__WORK REQUIRED__: Scan the material below for the string "coupling". Report every line that has it.

__DATA SECTION__:

First-principles data

At the rev-vdW-DF2 on r2SCAN+rVV10 geometries level, the reaction Si-N + HF → Si-F + H-N of one molecule with one Si-N bond in SiOCN (amorphous, 11 at% H, model formula Si₄₀O₄₀N₁₈C₁₀H₁₄) (one bond picked for low TS energy, r = 1.73 Å, attacked Si coordination: 3 O + 1 N, leaving N coordination: 1 H + 2 Si (116°, 116° to the bond)) (remark: barely checked against measurements; the glass is a bond-switching model; probably about 0.2 eV too low, to judge by coupled cluster on molecules; the highest of 2 saddles) shows a reaction barrier measured from the free molecule and the empty glass of -0.09 eV and a transition-state energy above the molecule's lowest state beside the bond of 0.66 eV.
At the r2SCAN+rVV10 level, the reaction Hf(OtBu)4 → C16H35HfO4* + H* (by C-H scission; Hf(OtBu)4 = tetrakis(tert-butoxo)hafnium) at a full inhibitor layer of butanethiol (bound by BuSH → C4H9* + S* + ½ H2; 2.7 per nm²), less one molecule per cell, on clean (110) facet of W (surface cell area 1.48 nm²) (remark: not checked against measurements) shows a ΔETS (vs. separated reactants) of -0.38 eV, an activation barrier from the adsorbed state of 0.87 eV, a change in transition-state energy on inhibition, inhibited minus uninhibited, most favourable site on each surface of 2.53 eV and a ΔEr for forming the adsorbed products from the non-interacting reactants of -1.66 eV.
According to r2SCAN+rVV10, the reaction Ru(cymene)(chd) → C16H21Ru* + H* (by C-H scission; Ru(cymene)(chd) = (1,3-cyclohexadiene)(p-cymene)ruthenium) at a full inhibitor layer of acetic acid (bound by AcOH → C2H3O2* + ½ H2; 7.6 per nm²), less one molecule per cell, on bare Ru(0001) (1.57 nm² cell) (remark: not checked against measurements) has a ΔETS (vs. separated reactants) of 0.99 eV, an activation barrier from the adsorbed state of 1.57 eV, a change in transition-state energy on inhibition, inhibited minus uninhibited, most favourable site on each surface of 3.36 eV and a ΔEr for forming the adsorbed products from the non-interacting reactants of 0.44 eV.
According to optB88-vdW//r2SCAN+rVV10, the reaction Mo(PhEt)2 → Mo(PhEt)* + PhEt* (Mo(PhEt)2 = bis(ethylbenzene)molybdenum) at a full inhibitor layer of butanal (bound by butanal → C4H7O* + ½ H2; 5.6 per nm²), less one molecule per cell, on bare TiN(100) (1.78 nm² cell) (remark: not checked against measurements; from a constrained structure, not a true saddle) has a ΔETS (vs. separated reactants) of 7.31 eV, an activation barrier from the adsorbed state of 8.46 eV and a change in transition-state energy on inhibition, inhibited minus uninhibited, most favourable site on each surface of 7.47 eV.
According to r2SCAN+rVV10, the reaction Si-C + H2 → Si-H + H-C of one molecule with one Si-C bond in hydrogenated amorphous silicon carbonitride (SiCN:H) with 39% H (modelled as Si36N22C28H54) (at one 1.85 Å bond picked as typical, with the attacked Si bonded to 1 H, 1 N and 2 C, and the leaving C to 1 H and 3 Si at angles of 106°, 110° and 116° to the bond) (remark: barely checked against measurements; the glass is a bond-switching model; other bonds change too; probably about 0.2 eV too low, to judge by coupled cluster on molecules) has a reaction barrier measured from the free molecule and the empty glass of 3.12 eV and a transition-state energy above the molecule's lowest state beside the bond of 3.21 eV.
According to HSE06-D3(BJ)//r2SCAN+rVV10, the reaction [C2H3O2]* + AlMe3 → Me* + [C2H3O2]AlMe2 (AlMe3 = trimethylaluminium) at a full inhibitor layer of acetic acid (bound by AcOH + OH* → C2H3O2* + H2O; 3.4 per nm²) on a-SiO₂ with an OH site density of 4.1 sites/nm² (surface cell area 1.45 nm²) (remark: not checked against measurements; from a constrained structure, not a true saddle; one patch of a glass that a learned potential made; the slab has a lower form) has a ΔETS (vs. separated reactants) of 0.01 eV and an activation barrier from the adsorbed state of 1.19 eV.
At the rev-vdW-DF2//r2SCAN+rVV10 level, the reaction O-H* + HfI4 → O-HfI3* + HI at a full inhibitor layer of trimethoxy(propyl)silane (bound by Si(nPr)(OMe)3 + H* → SiC5H13O2* + CH4O; 2.5 per nm²), less one molecule per cell, on amorphous HfO2 with 6.7 OH per nm² (1.19 nm² cell) (remark: not checked against measurements; from a constrained structure, not a true saddle; one patch of a glass that a learned potential made; the constraint may raise the top; the true top may be higher) shows a ΔETS (vs. separated reactants) of -0.12 eV, an activation barrier from the adsorbed state of 1.04 eV and a change in transition-state energy on inhibition, inhibited minus uninhibited, most favourable site on each surface of 1.60 eV.
According to rev-vdW-DF2 on r2SCAN+rVV10 geometries, the reaction Si-H + H2 → Si-H + H2 of one molecule with one Si-H bond in a-Si:H (10% H, H₁₂Si₁₀₈ cell) (at one 1.5 Å bond picked for a low transition state, with the attacked Si bonded to 1 H and 3 Si, and the leaving H to 1 Si) (remark: barely checked against measurements; a learned potential made the glass; other bonds change too; some cells of the glass have a lower form; probably about 0.2 eV too low, to judge by coupled cluster on molecules; the highest of 2 saddles; a higher saddle may lie on the way) has a reaction barrier measured from the free molecule and the empty glass of 1.92 eV.
At the HSE06-D3(BJ)//r2SCAN+rVV10 level, the reaction O-H* + Ru(tmm)(CO)3 → O-Ru(CO)3(tmm·H)* (Ru(tmm)(CO)3 = tricarbonyl(trimethylenemethane)ruthenium) at a full inhibitor layer of trimethoxy(propyl)silane (bound by Si(nPr)(OMe)3 + H* → SiC5H13O2* + CH4O; 2.0 per nm²), less one molecule per cell, on amorphous TiO2 with 4.1 OH per nm² (1.46 nm² cell) (remark: not checked against measurements; one patch of a glass that a learned potential made) shows a ΔETS (vs. separated reactants) of 0.46 eV, an activation barrier from the adsorbed state of 1.38 eV, a change in transition-state energy on inhibition, inhibited minus uninhibited, most favourable site on each surface of 0.24 eV and a ΔEr for forming the adsorbed products from the non-interacting reactants of -0.74 eV.
According to HSE06-D3(BJ)//r2SCAN+rVV10, the reaction O-[C3H9Si]* + AlMe2(OiPr) → O-AlMe(OiPr)* + [C3H9Si]Me (AlMe2(OiPr) = isopropoxodimethylaluminium) at a full inhibitor layer of (dimethylamino)trimethylsilane (bound by SiMe3(NMe2) + H* → SiC3H9* + C2H7N; 2.7 per nm²) on a-Al₂O₃ with an OH site density of 7.2 sites/nm² (surface cell area 1.11 nm²) (remark: not checked against measurements; one patch of a glass that a learned potential made; the slab has a lower form) has a ΔETS (vs. separated reactants) of 0.16 eV, an activation barrier from the adsorbed state of 1.46 eV, a ΔEr for forming the adsorbed products from the non-interacting reactants of -0.80 eV and an energy of the separated products relative to the separated reactants of -0.47 eV.
At the ωB97M-V//r2SCAN+rVV10 level, the reaction N-H* + RuCpEt(CO)2 → N-RuEt(CO)2* + CpH (RuCpEt(CO)2 = dicarbonyl(cyclopentadienyl)(ethyl)ruthenium) at a full inhibitor layer of acetic acid (bound by AcOH + NH2* → C2H3O2* + NH3; 4.3 per nm²) on amorphous Si₃N₄ surface with 4.3 NH₂ nm⁻² and 4.3 NH nm⁻² (surface cell area 1.16 nm²) (remark: not checked against measurements; its edge-sharing tetrahedra may be unusually reactive; one patch of a glass that a learned potential made; the slab has a lower form) shows a ΔETS (vs. separated reactants) of 2.30 eV, an activation barrier from the adsorbed state of 3.24 eV, a change in transition-state energy on inhibition, inhibited minus uninhibited, most favourable site on each surface of 1.03 eV, a ΔEr for forming the adsorbed products from the non-interacting reactants of 1.21 eV and an energy of the separated products relative to the separated reactants of 1.84 eV.
According to PBE0-D3(BJ) on r2SCAN+rVV10 geometries, the reaction Si-O + HF → Si-F + H-O of one molecule with one Si-O bond in amorphous silicon oxycarbide with 9% C and no H (modelled as Si42C10O64) (at one 1.61 Å bond picked as typical, with the attacked Si bonded to 4 O, and the leaving O to 2 Si at an angle of 122° to the bond) (remark: barely checked against measurements; the glass is a bond-switching model; probably about 0.2 eV too low, to judge by coupled cluster on molecules; the attacked bond doesn't fully break) has a reaction barrier measured from the free molecule and the empty glass of 0.90 eV and a transition-state energy above the molecule's lowest state beside the bond of 1.26 eV.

Within r²SCAN+D3(BJ), Cs2BaCa2Se4 (C2/m) is found to have a computed band gap of 2.6 eV. In2H2IBr3 (P3m1) (fixed Sc2H2IBr3 cell) was studied in HSE06+D3(BJ), where its computed band gap equals 0.0 eV. Within HSE, Zr3Pt4As4 (I-42m) is found to have a computed band gap of 1.0 eV. Sr2CdO3 (Immm) was studied in GGA-PBEsol, where its computed band gap equals 1.9 eV. RhPdO2 (R-3m) was studied in HISS+SOC, where its computed band gap equals 0.0 eV. Measurements on it find a band gap of 0 eV (metallic, no gap). Al2BiSbTe4 (P2/m) (at 3 GPa) was studied in HSE, where its computed band gap equals 0.0 eV. KIO3 (Pmn21) was studied in DFT-LDA, where its computed band gap equals 2.3 eV. Experiment gives KIO3 (P1) an optical gap of 4.02 eV (single crystal, 298 K, optical absorption edge). Within DD-RSH-CAM, Zn3AsCl2I (Pm) is found to have a computed band gap of 3.0 eV.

indium zinc oxide (amorphous, 5 In per 1 Zn), O atom (bonded to 3 In and 1 Zn; 3.04 Å from the defect) at an O vacancy (charge +2; the missing O was bonded to 1 In and 2 Zn; nearest metals In at 2.4 Å, Zn at 2.4 Å, Zn at 2.7 Å, In at 3.6 Å and In at 3.7 Å) by DFT-r2SCAN (remark: such values missed their lab check; a learned potential made the glass) => quadrupole coupling C_Q of ¹⁷O -1.93 MHz, field-gradient asymmetry η 0.64
Ti in place of Al at the 180° domain wall on (11-20) in wurtzite AlN, the armchair inversion boundary, charge +1, one defect per 107 Å² of wall, wall moving held flat by PBEsol on r2SCAN+rVV10 geometries (remark: not checked against measurements) => barrier for the same area of wall without the defect 1.873 eV
gaseous Sn(OAc)⁻, triplet, rearranged, anion of: (acetato)tin by ωB97X-D3(BJ) => shortest Sn-O distance 2.181 Å
In at the coincidence interface of Cu(111) with β-Si3N4(0001), one solute atom per 0.50 nm², matched at 9:1 surface cells, rotated by 0°, Si3N4 strained by -0.3% and -0.3% by DFT-r2SCAN (remark: not checked against measurements; an idealized interface, with no sites tried inside the Si3N4) => segregation energy from a substitutional site in bulk Cu (negative if bound) (most stable site) -0.41 eV
gas-phase reaction TaCl4(NHEt) → TaHCl4 + HN=CHMe by transition-state theory on PBE0-D3(BJ) (remark: not checked against measurements; the saddle lies below the separated products) => log10 of the high-pressure rate constant in s⁻¹ (200 °C) -4.8, log10 of the high-pressure rate constant in s⁻¹ (300 °C) -1.7, log10 of the high-pressure rate constant in s⁻¹ (400 °C) 0.5
cubic intermetallic PtAl [P2₁3], free-standing (111) nanofilm (thickness 1.69 nm), 24 atomic layers, unlike faces with the top one Pt-terminated and cut 0.87 Å above the next Al layer by DFT-r2SCAN => relaxed interlayer spacing (layers 1 and 2 from the top) 0.609 Å, relaxed interlayer spacing (layers 2 and 3 from the top) 0.817 Å, relaxed interlayer spacing (layers 3 and 4 from the top) 0.956 Å
gaseous Si(NEt2)(OMe)3, name: (diethylamino)trimethoxysilane by ωB97M-V//ωB97X-D3(BJ) => N 2p share of the orbital emptied by vertical ionization 69 %, C 2p share of the orbital emptied by vertical ionization 12 %, H 1s share of the orbital emptied by vertical ionization 8 %, O 2p share of the orbital emptied by vertical ionization 5 %, root-mean-square radius of the orbital emptied by vertical ionization 1.6 Å
amorphous InGaZnO4 (cooled at 270 K/ps), O atom (bonded to 2 Ga and 1 Zn; 3.01 Å from the defect) at an O vacancy holding one H (charge -1; as H on metal; the missing O was bonded to 2 In and 1 Ga; nearest metals Zn at 1.7 Å, In at 2.0 Å, In at 2.5 Å, Zn at 3.0 Å and Ga at 3.5 Å) by DFT-r2SCAN (remark: not checked against measurements; a learned potential made the glass; it may ionize in a larger cell; metals trap two of the electrons, and in HSE06 such forms are almost never as stable as charge +1; without the cell's charged background, about 0.2 eV higher per unit of positive charge; with the core hole its sign may differ) => initial-state O 1s binding-energy shift (relative to its element's mean in the defect-free film) -0.11 eV, initial-state O 1s binding-energy shift (relative to the same atom without the defect) -0.14 eV
neutral Tc atom interacting with a neutral Os atom in vacuum, lowest electronic state found, spin-unrestricted by scalar-relativistic r2SCAN (remark: spin-contaminated, so the true ground state's may differ) => net number of unpaired spins (0.35 Å apart) 1, net number of unpaired spins (0.8 Å apart) 3
capture of a free electron by vapor-phase Ni(NH₂)₂ with dissociation to Ni(NH₂)⁻ + NH₂ by B2GP-PLYP-D3(BJ)//ωB97X-D3(BJ) (remark: not checked against measurements; a ground state's spin is unsure) => thermochemical threshold energy at 0 K 2.75 eV
La-doped ferroelectric ZrO₂ (Pca21, 6.25% cation substitution, 1.56% of O sites vacant for charge compensation) with dopants filling adjacent (001) cation planes one after another, stress-free, Zr30La2O63 cell, uniform polarization reversal with the polar and spacer layers swapping roles by r2SCAN+rVV10 => volume per cation site (at the transition state) 34.62 Å³, calculated band gap (at the transition state) 3.96 eV
rock salt GaN with Li on 12.5% of the cation sites and Nb on 12.5% of the cation sites, stress-free, one quasi-random Ga36Li6Nb6N48 cell by r2SCAN+rVV10 (remark: not checked against measurements) => lattice constant a 4.255 Å
monolayer puckered SnSe (free-standing) containing Sn_Se by r2SCAN+rVV10+SOC (remark: an unsure charge correction; such values missed their lab check) => transition level above valence band (+2/0) 0.10 eV, transition level below conduction band (+2/0) 1.20 eV, transition level relative to the vacuum level (+2/0) -4.55 eV
bare W(110), bis(cyclopentadienyl)dimethylhafnium adsorbed on a full inhibitor layer of ethanol (bound by EtOH → C2H5O* + ½ H2; 6.7 per nm²), less one molecule per cell,, 1.48 nm² cell by transition-state theory on optB88-vdW//r2SCAN+rVV10 (remark: not checked against measurements; the reference layer relaxed to a lower form; with estimated vibrations) => Arrhenius activation energy of molecular desorption (250 °C) 0.69 eV, log10 of the rate constant of molecular desorption in s⁻¹ (150 °C) 9.6, log10 of the rate constant of molecular desorption in s⁻¹ (250 °C) 11.2, log10 of the rate constant of molecular desorption in s⁻¹ (350 °C) 12.2
the gas-phase dissociation BuPO3H2⁺ (rearranged) → nBu⁺ (rearranged) + PO(OH)2, parent molecule: butylphosphonic acid by ωB97M-V//ωB97X-D3(BJ) (remark: not checked against measurements) => dissociation energy at 0 K 2.36 eV
ZrO₂ in the tetragonal P42/nmc structure with Al replacing 6.25% of the cations and F replacing 3.12% of the anions, stress-free, one quasi-random Zr30Al2O62F2 cell by r2SCAN+rVV10 (remark: not checked against measurements) => Hill bulk modulus 192 GPa, Hill shear modulus 66 GPa
tetragonal intermetallic LiPd₂Tl [I4/mmm], r2SCAN structure by LAK => mean Fermi velocity 10.8 ×10⁵ m/s
freestanding Hf₀.₅Zr₀.₅O₂ membrane with (1̄01) faces and 8 cation layers, derived from the monoclinic P21/c polymorph, Hf and Zr in alternate planes, at +3% biaxial strain, bare by one-shot HSE06 on r2SCAN+rVV10 orbitals and geometries (remark: this method missed its lab check; the k-mesh can miss a band edge) => ionisation energy (from the bulk band edge, mean of both faces) 7.27 eV
gaseous CH2CN, name: cyanomethyl radical by CCSD(T)//ωB97X-D3(BJ) => adiabatic ionization energy 10.24 eV, adiabatic electron affinity 1.52 eV
star-C4 adsorbed on Al/Co-terminated CoAl(110), star-C4: three bare carbon atoms around a fourth by r2SCAN+rVV10//rev-vdW-DF2 (remark: the same calculation in rev-vdW-DF2 missed its lab check; the energy of spin polarization is rev-vdW-DF2's; the program warned about an electronic state; the slab's lower magnetic state isn't used) => formation energy (against CH4(g) and H2(g)) 8.39 eV
silicon, point defect Gd(Si) by DD-RSH-CAM => distance from the Gd atom to its nearest neighbour, Si (charge +1) 2.71 Å, displacement of the Gd atom from the lattice site (charge +1) 1.07 Å, distance from the Gd atom to its nearest neighbour, Si (charge 0) 2.72 Å, displacement of the Gd atom from the lattice site (charge 0) 1.07 Å, distance from the Gd atom to its nearest neighbour, Si (charge -1) 2.74 Å, displacement of the Gd atom from the lattice site (charge -1) 1.05 Å
reaction Al(CH3CH(CH3)O)* → Al* + CH3CH(CH3)O* on Al-terminated γ-TiAl(110) by harmonic transition-state theory on rev-vdW-DF2 (remark: this method missed its lab check on barriers; the saddle has no imaginary mode on a rigid slab) => log10 of the forward rate constant in s⁻¹ (200 °C) 4.3, log10 of the forward rate constant in s⁻¹ (300 °C) 5.6, log10 of the forward rate constant in s⁻¹ (400 °C) 6.6, log10 of the backward rate constant in s⁻¹ (300 °C, per site at unit coverages) 9.4
silicon at the Σ11 [11̄0](332) symmetrical tilt grain boundary in body-centered cubic molybdenum, 1.07 solute atoms per nm² by DFT-r2SCAN (remark: this method missed its lab check) => segregation energy from its most stable site in bulk Mo (negative if bound) (most stable site) -0.68 eV
reaction HMe-amd* → Me-amd* + H* on Rh(111), HMe-amd: N,N'-dimethylacetamidine, Me-amd: N,N'-dimethylacetamidinate by rev-vdW-DF2 (remark: this method missed its lab check) => activation barrier from the adsorbed reactant 0.73 eV, energy of the transition state relative to the gas-phase reactant -1.33 eV
(0001) surface of ruthenium with every fcc hollow occupied by one hydrogen atom, O atom (in C3H2CoNO4; bonded to C; one of 3 alike) of reacted Co(CO)3(NO) (turned into C3HCoNO4 (with H from the slab, on H and Ru)), coverage 0.99 per nm² by r2SCAN+rVV10 (remark: other products may be lower) => bond length O-C 1.14 Å, height above the adsorbate-free surface's top heavy atom 4.1 Å
wurtzite AlN [P63mc], P on Al's site, charge +1, spin 1/2, about Cs symmetry, nucleus: Al with 4 N at 1.86 to 1.93 Å, 3.15 Å from the atom with the most spin, mean of 2 alike by PBEsol on HSE06 geometries (remark: this charge is never the stable one; the isotropic part lacks core polarization) => isotropic ²⁷Al hyperfine coupling a 31.4 MHz, axial ²⁷Al hyperfine coupling b (A∥ = a + 2b) 1.90 MHz
Bi_Se in free-standing monolayer 2H-WSe₂ by DFT-HSE06 (remark: not checked against measurements) => formation energy when neutral (from solid Bi and solid Se) 2.67 eV
ZnEt2 adsorbed on fluorinated α-Al2O3(0001), with 15.3 bridging F per nm², coverage 0.73 per nm², intact by rev-vdW-DF2//r2SCAN+rVV10 (remark: not checked against measurements) => adsorption energy (negative if bound) -0.34 eV
gas-phase dissociative electron attachment e⁻ + ZnMeCl → ZnMe⁻ + Cl by r2SCAN-D4//ωB97X-D3(BJ) (remark: not checked against measurements) => thermochemical threshold energy at 0 K 3.93 eV
neutral Cr atom interacting with a neutral Fe atom in vacuum, lowest electronic state found, head-on collision, by centre-of-mass energy by scalar-relativistic CCSD(T) (remark: not checked against measurements) => distance of closest approach (at 100 eV) 0.887 Å, distance of closest approach (at 300 eV) 0.692 Å, distance of closest approach (at 1000 eV) 0.510 Å, distance of closest approach (at 3000 eV) 0.350 Å
amorphous SiO2 with 4.1 OH per nm², reaction O-H* + MoO2Cl2 → O-MoO2Cl* + HCl at a full inhibitor layer of (3-aminopropyl)triethoxysilane (bound by APTES + H* → SiC7H18NO2* + C2H6O; 1.4 per nm²), less one molecule per cell,, 1.45 nm² cell by r2SCAN+rVV10 (remark: not checked against measurements; one patch of a glass that a learned potential made; the slab has a lower form) => transition-state energy (relative to the separated reactants) -0.03 eV, activation barrier (from the adsorbed state) 1.20 eV, reaction energy (from the separated reactants to the adsorbed products) -0.57 eV, reaction energy (from the separated reactants to the separated products) -0.24 eV
phosphosilicate glass with one P to eight Si (modelled as Si32P4O74), reaction P-O + NH3 → P-NH2 + H-O of one molecule with one P-O bond, at one 1.55 Å bond picked as typical, with the attacked P bonded to 4 O, and the leaving O to 1 P and 1 Si at an angle of 147° to the bond by PBE0-D3(BJ) on r2SCAN+rVV10 geometries (remark: the same calculation in r2SCAN+rVV10 missed its lab check on reaction energies; the glass is a bond-switching model) => reaction energy (from the free gas and the empty glass, negative if favourable) 0.56 eV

__TASK SOLUTION__:
indium zinc oxide (amorphous, 5 In per 1 Zn), O atom (bonded to 3 In and 1 Zn; 3.04 Å from the defect) at an O vacancy (charge +2; the missing O was bonded to 1 In and 2 Zn; nearest metals In at 2.4 Å, Zn at 2.4 Å, Zn at 2.7 Å, In at 3.6 Å and In at 3.7 Å) by DFT-r2SCAN (remark: such values missed their lab check; a learned potential made the glass) => quadrupole coupling C_Q of ¹⁷O -1.93 MHz, field-gradient asymmetry η 0.64
wurtzite AlN [P63mc], P on Al's site, charge +1, spin 1/2, about Cs symmetry, nucleus: Al with 4 N at 1.86 to 1.93 Å, 3.15 Å from the atom with the most spin, mean of 2 alike by PBEsol on HSE06 geometries (remark: this charge is never the stable one; the isotropic part lacks core polarization) => isotropic ²⁷Al hyperfine coupling a 31.4 MHz, axial ²⁷Al hyperfine coupling b (A∥ = a + 2b) 1.90 MHz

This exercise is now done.